Using the article below about Shay Britton and the Wailaki language, decide whether each statement agrees with it. For each, answer yes or no and quote the deciding words. (a) Cheryl Tuttle lives in Covelo. (b) Britton received a $10,000 grant from Running Strong for American Indian Youth. (c) The Wailaki 2 class was well attended last Monday afternoon.

===== Selected extract =====

Barber: Shay Britton helping bring Wailaki to life in Round Valley

Shayleena Britton, a recent Round Valley High graduate who starred in basketball and volleyball, is helping to revive a dead language.|

COVELO - Of all the places where something remarkable might be happening, you wouldn't peg the modular building behind Round Valley High School on a sleepy afternoon in June. But there, underneath the whir of the air conditioning unit in an auxiliary classroom, a teacher and her students were breathing life back into a language.

Cheryl Tuttle's Wailaki 2 class was sparsely attended last Monday afternoon. It was, after all, the last week of school, and the lesson had narrowed to practicing speeches the students would deliver in this native California tongue at the local graduation ceremonies.

Among the students was Round Valley senior Shayleena Britton, the Press Democrat's Small-School Female Scholar-Athlete of the Year.

So, first a quick word about the All-Empire awards. Each year, athletic directors of our many local schools, which stretch from the Marin coast to the wilds of Lake and Mendocino counties, nominate their top athletes and scholar-athletes, male and female. Members of the PD's sports staff then gather to eat pizza and comb through a giant binder of entries to vote for the best of the best.

It's a brutal process. Every year we run across students who are All-Empire in one sport, first-team all-league in another and a solid contributor in a third, while holding down a 4.2 GPA and doing wonderful things in the community. And we eliminate them, because some other kid is slightly more impressive.

This year, when we got to the Small-School Female Scholar-Athletes, one girl leaped off the page at us. It was Britton. She's one of the top small-campus basketball players in the region, and a good volleyball player, too. She is class president and has something close to an unweighted 4.0 in the classroom.

But it was the work she's doing in Tuttle's classroom that made Britton an irresistible pick. She recently received a $10,000 Dreamstarter grant from Running Strong for American Indian Youth, a nonprofit affiliated with the great Olympic champion Billy Mills, to add a social-media component to the reintroduction of Wailaki.

And what did you do in high school? I played mediocre baseball and worked summers at Jack-in-the-Box.

The Wailaki language project is the brainchild of Tuttle and Rolinda Want, both teachers at Round Valley High. Tuttle is also a mentor to various students undertaking larger projects, and has been principal of Round Valley Elementary School, too. Somehow she does all that without living in Covelo. She drives 65 barfy miles from Ukiah most weekdays.

===== Recorded data =====

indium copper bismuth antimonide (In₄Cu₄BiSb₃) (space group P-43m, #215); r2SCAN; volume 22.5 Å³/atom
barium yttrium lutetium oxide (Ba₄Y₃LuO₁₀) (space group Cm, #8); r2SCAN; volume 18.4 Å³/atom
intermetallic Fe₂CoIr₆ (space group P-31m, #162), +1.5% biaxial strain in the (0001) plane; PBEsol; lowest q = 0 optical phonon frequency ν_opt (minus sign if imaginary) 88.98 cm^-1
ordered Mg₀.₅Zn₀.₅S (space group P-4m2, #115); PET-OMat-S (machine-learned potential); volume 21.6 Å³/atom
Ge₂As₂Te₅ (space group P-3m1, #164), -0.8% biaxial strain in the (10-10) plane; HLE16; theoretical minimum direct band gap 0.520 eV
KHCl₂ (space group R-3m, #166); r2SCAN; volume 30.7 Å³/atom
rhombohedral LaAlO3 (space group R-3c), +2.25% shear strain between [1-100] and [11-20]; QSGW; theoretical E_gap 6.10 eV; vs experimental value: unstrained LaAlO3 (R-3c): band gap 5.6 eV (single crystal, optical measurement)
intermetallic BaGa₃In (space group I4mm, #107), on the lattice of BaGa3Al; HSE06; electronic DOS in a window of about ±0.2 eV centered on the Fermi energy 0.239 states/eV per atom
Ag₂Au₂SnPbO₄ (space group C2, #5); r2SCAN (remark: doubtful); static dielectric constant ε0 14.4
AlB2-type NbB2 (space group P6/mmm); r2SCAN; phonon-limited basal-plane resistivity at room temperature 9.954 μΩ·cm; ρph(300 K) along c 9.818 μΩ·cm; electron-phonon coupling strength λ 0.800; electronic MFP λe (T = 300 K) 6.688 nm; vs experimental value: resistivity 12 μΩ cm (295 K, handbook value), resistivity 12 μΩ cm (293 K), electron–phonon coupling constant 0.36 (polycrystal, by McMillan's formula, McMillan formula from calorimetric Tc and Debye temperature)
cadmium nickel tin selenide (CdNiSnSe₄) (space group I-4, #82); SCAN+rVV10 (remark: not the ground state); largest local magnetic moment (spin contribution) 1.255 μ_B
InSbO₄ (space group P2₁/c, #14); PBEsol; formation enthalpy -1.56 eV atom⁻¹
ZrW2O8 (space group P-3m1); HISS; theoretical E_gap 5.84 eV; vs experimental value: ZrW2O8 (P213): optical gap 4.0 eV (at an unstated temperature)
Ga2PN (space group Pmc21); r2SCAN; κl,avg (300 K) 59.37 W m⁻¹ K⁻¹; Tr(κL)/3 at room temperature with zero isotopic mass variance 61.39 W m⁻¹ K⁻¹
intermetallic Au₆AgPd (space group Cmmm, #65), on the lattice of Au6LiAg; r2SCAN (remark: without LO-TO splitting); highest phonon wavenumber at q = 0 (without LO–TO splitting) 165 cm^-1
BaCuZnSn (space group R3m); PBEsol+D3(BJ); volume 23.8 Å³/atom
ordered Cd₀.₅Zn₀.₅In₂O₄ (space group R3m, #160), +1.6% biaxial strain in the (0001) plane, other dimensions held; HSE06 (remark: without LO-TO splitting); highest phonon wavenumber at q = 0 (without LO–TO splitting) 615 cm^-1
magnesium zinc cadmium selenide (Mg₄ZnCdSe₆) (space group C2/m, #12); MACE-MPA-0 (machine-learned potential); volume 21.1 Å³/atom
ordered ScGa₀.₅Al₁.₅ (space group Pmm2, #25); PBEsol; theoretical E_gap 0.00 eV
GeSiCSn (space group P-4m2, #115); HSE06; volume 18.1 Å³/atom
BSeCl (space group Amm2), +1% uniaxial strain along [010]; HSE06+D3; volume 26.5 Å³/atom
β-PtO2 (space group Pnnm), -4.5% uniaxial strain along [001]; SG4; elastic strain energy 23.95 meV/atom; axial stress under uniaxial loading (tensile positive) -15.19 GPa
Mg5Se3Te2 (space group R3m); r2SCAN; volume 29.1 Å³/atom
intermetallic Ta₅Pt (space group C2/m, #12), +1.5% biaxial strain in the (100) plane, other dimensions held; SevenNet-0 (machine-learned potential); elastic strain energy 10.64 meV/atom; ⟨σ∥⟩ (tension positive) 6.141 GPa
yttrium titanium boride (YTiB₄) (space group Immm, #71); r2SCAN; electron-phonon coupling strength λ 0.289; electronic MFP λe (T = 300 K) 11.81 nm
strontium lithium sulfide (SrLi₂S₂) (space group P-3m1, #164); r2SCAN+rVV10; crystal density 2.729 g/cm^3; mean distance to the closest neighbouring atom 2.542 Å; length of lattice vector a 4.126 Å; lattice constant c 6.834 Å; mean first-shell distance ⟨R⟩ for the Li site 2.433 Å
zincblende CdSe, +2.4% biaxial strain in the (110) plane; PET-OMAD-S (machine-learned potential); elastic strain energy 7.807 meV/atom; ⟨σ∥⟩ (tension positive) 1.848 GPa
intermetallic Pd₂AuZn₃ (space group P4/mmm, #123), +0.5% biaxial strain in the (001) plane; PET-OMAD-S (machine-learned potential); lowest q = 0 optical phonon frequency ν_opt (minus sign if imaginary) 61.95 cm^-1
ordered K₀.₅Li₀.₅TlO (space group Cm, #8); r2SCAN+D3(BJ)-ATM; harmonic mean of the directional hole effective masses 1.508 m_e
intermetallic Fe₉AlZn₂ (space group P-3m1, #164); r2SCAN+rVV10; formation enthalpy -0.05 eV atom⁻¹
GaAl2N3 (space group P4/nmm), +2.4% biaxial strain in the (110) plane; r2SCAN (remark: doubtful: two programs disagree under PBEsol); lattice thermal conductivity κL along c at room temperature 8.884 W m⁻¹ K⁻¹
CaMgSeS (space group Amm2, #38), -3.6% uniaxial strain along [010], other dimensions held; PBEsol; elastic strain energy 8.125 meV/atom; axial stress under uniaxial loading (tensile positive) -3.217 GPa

=====
===== Recorded data =====

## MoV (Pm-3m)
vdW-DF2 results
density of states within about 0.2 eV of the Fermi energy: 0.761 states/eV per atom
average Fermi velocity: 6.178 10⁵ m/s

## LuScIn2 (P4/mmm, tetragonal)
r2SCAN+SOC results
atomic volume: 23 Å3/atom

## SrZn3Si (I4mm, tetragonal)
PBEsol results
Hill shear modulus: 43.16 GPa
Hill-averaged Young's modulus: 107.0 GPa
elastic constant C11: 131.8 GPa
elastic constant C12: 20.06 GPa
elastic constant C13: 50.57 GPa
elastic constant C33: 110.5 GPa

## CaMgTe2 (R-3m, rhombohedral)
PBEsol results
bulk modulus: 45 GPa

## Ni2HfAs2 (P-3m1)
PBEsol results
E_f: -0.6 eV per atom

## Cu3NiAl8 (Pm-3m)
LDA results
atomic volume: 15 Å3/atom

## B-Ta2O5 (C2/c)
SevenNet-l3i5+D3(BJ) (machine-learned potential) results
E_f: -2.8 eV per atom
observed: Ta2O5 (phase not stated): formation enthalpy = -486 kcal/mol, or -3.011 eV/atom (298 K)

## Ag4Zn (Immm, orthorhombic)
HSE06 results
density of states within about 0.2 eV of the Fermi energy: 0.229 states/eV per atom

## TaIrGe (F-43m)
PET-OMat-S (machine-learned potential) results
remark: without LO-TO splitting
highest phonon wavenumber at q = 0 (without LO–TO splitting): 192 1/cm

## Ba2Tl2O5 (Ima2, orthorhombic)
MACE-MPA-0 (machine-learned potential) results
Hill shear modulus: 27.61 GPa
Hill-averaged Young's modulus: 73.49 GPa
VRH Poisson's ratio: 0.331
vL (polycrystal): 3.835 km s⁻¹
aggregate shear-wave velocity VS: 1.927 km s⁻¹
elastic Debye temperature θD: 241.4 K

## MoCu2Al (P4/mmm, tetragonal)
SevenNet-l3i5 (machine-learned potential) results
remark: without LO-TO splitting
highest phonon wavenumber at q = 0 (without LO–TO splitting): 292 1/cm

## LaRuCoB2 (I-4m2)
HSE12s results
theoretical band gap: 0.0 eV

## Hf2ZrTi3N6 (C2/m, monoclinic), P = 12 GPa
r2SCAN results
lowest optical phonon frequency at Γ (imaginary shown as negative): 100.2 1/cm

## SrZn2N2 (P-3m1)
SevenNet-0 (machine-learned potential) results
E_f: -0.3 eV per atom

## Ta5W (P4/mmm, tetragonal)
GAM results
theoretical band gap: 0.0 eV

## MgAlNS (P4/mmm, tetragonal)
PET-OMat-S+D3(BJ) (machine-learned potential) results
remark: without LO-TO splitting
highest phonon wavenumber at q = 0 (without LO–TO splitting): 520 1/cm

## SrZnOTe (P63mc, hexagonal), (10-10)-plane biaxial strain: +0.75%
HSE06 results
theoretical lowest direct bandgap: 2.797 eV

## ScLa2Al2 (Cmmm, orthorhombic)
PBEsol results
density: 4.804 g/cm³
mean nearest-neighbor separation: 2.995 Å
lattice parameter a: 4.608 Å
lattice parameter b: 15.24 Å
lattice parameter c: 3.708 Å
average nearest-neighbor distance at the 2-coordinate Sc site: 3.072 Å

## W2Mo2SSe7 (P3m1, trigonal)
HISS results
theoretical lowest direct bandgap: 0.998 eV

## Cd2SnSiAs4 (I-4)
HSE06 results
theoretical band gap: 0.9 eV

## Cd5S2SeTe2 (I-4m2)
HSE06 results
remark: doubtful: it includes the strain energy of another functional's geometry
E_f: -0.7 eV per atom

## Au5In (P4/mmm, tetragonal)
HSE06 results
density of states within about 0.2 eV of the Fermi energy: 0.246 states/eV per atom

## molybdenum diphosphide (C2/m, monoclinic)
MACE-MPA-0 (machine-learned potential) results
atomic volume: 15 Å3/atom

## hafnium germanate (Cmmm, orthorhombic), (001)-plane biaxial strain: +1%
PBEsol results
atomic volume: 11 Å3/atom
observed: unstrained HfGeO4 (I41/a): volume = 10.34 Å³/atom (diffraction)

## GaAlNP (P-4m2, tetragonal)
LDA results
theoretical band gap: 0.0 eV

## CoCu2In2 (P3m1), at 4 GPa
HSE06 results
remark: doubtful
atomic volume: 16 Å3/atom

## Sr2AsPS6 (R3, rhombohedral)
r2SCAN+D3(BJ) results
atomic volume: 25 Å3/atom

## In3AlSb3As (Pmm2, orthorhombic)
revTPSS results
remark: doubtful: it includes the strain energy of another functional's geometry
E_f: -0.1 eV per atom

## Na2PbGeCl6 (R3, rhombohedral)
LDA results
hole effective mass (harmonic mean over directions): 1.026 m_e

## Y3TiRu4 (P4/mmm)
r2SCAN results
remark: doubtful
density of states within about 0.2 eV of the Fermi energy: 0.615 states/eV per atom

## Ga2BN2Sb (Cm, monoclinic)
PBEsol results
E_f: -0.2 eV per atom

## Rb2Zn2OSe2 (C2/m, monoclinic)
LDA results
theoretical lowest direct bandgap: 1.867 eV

=====
===== Recorded data =====

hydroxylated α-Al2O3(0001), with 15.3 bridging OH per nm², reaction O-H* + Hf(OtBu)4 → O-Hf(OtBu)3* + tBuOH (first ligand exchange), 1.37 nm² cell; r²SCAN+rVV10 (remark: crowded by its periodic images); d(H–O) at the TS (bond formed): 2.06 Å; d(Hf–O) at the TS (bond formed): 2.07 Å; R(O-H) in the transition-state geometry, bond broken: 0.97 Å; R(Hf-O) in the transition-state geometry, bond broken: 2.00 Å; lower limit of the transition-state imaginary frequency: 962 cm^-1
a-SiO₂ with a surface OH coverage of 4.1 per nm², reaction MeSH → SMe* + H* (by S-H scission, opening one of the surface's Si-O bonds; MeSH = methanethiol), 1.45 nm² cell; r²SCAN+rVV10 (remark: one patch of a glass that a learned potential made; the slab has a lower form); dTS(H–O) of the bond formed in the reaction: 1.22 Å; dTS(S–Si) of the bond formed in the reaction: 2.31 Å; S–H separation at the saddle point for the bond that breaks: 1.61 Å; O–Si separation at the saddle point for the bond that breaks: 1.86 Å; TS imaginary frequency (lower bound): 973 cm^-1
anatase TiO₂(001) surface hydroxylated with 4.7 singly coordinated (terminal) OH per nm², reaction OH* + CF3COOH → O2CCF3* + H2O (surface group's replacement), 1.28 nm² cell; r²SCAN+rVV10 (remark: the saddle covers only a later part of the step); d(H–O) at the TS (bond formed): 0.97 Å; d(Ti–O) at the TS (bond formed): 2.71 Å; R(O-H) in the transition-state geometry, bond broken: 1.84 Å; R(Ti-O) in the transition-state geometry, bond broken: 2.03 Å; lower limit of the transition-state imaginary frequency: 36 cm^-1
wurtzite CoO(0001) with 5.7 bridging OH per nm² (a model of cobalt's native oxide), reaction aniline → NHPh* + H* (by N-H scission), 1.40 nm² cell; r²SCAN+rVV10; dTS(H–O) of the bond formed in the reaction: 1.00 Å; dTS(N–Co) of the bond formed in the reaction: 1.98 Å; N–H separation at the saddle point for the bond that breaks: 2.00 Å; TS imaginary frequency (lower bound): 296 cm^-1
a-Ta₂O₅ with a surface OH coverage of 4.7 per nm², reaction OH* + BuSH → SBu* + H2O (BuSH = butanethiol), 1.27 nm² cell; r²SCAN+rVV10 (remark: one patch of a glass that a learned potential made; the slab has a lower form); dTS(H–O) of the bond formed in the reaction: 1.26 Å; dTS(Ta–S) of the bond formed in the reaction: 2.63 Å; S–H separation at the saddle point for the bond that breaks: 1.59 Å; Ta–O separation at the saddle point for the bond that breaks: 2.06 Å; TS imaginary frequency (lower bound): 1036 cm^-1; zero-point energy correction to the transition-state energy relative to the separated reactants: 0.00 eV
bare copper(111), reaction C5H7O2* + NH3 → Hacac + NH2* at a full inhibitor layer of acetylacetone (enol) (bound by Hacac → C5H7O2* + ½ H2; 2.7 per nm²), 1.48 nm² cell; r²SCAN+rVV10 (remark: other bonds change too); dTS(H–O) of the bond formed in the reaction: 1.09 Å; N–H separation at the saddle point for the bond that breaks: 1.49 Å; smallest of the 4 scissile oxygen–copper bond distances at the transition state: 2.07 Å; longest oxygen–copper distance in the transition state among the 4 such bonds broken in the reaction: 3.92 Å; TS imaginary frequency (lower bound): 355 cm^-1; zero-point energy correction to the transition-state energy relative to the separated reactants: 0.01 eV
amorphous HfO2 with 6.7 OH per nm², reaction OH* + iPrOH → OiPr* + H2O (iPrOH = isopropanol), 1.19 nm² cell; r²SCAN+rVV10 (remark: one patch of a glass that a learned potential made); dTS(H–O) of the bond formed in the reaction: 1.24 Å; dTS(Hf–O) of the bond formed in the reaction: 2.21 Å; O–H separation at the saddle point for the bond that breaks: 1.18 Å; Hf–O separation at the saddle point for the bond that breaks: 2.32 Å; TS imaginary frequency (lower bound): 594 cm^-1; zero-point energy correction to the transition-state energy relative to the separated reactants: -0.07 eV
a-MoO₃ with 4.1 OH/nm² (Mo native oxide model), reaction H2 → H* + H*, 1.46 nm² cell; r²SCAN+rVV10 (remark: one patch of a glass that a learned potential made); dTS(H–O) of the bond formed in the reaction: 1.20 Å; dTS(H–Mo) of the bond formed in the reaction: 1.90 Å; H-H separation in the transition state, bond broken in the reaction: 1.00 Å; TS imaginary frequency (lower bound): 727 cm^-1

=====

▶ Answer for the task:
(a) No: "Somehow she does all that without living in Covelo."
(b) Yes: "She recently received a $10,000 Dreamstarter grant from Running Strong for American Indian Youth"
(c) No: "Cheryl Tuttle's Wailaki 2 class was sparsely attended last Monday afternoon."